• _Prompt_
Find the lines below that contain the string "step", count them, and give only the number.

════════════════

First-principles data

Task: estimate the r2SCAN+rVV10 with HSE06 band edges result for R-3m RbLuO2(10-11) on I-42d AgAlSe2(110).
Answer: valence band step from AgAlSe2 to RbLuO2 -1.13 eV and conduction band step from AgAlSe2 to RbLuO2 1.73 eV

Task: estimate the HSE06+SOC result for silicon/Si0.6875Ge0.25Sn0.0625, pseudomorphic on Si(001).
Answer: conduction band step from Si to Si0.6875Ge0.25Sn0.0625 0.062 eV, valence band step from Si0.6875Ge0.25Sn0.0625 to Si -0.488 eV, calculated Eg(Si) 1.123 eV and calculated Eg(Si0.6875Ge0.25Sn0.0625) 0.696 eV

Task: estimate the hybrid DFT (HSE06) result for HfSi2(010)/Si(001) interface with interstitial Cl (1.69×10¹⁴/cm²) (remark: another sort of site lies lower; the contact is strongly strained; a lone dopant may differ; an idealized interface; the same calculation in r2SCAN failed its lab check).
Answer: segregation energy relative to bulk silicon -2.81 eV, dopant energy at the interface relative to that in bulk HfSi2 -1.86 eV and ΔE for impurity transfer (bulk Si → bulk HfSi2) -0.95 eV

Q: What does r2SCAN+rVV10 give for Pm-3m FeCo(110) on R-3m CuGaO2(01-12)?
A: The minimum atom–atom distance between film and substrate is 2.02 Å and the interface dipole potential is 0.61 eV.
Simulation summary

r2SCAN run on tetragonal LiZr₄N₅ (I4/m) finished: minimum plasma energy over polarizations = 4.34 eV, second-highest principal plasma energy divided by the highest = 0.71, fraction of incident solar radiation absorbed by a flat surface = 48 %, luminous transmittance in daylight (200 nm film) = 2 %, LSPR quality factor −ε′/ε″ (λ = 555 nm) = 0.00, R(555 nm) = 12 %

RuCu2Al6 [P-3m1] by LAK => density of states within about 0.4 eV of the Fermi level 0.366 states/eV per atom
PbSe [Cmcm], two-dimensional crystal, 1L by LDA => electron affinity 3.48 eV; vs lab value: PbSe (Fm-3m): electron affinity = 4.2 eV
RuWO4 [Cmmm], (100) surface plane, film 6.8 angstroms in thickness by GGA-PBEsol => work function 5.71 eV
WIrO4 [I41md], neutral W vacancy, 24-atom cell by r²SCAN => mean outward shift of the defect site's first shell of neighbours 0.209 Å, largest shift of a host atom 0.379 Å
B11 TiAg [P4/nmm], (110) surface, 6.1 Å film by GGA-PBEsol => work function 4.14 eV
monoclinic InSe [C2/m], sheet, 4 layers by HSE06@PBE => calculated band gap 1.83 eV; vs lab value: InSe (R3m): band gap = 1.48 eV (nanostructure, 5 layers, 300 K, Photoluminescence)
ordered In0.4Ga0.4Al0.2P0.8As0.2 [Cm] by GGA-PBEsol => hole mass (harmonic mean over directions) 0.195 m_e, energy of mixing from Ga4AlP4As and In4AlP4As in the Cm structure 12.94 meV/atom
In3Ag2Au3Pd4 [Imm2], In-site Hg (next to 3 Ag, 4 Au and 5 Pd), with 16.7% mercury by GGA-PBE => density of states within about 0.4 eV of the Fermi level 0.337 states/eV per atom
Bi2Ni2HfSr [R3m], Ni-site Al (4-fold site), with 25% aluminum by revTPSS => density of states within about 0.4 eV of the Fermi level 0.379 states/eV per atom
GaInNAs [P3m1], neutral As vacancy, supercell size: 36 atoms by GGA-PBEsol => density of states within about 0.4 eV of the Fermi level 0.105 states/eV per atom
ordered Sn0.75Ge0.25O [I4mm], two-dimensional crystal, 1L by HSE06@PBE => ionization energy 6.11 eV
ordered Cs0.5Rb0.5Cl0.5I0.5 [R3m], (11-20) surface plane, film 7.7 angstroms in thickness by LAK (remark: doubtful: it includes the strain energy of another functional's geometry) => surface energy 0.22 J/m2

════════════════

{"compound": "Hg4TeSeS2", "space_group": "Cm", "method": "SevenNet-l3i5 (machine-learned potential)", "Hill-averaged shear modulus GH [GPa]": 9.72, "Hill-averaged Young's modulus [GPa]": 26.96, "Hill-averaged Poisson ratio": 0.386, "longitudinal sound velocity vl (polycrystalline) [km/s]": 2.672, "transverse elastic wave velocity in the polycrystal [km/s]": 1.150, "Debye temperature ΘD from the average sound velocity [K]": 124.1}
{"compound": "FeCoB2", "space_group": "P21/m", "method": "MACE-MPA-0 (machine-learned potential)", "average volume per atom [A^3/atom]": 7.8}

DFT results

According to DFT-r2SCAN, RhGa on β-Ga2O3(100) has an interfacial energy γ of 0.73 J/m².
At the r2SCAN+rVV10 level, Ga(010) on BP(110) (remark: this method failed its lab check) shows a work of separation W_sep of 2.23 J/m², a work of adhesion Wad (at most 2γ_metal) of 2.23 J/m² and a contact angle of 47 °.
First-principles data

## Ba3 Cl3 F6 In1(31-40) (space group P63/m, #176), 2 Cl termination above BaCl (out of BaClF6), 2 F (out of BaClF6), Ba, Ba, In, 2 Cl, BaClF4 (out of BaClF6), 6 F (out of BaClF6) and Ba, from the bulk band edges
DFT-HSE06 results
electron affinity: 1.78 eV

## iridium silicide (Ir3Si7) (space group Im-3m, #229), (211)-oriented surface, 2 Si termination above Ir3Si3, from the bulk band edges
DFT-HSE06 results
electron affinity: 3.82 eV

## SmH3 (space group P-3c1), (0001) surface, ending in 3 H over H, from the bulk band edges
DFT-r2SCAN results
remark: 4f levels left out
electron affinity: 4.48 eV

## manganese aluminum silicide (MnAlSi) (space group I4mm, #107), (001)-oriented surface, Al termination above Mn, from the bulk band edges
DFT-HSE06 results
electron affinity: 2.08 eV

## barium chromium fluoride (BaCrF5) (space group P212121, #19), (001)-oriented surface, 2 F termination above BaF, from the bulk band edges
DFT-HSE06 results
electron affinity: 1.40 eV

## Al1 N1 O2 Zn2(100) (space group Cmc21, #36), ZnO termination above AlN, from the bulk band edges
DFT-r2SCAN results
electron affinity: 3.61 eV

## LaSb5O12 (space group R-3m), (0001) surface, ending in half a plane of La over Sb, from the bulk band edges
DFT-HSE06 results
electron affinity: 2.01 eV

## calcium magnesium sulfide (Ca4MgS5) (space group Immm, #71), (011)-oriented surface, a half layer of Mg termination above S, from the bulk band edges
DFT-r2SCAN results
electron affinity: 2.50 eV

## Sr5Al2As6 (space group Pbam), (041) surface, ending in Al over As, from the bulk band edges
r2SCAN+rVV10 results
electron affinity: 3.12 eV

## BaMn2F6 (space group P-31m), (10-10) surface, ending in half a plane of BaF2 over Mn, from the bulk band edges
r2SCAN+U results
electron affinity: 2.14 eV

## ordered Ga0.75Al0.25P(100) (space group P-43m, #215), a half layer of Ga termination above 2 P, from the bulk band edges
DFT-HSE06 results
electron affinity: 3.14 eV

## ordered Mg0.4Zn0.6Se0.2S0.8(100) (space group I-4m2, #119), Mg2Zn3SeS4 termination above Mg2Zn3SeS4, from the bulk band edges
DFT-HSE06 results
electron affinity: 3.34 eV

════════════════

• _Answer for the task_
2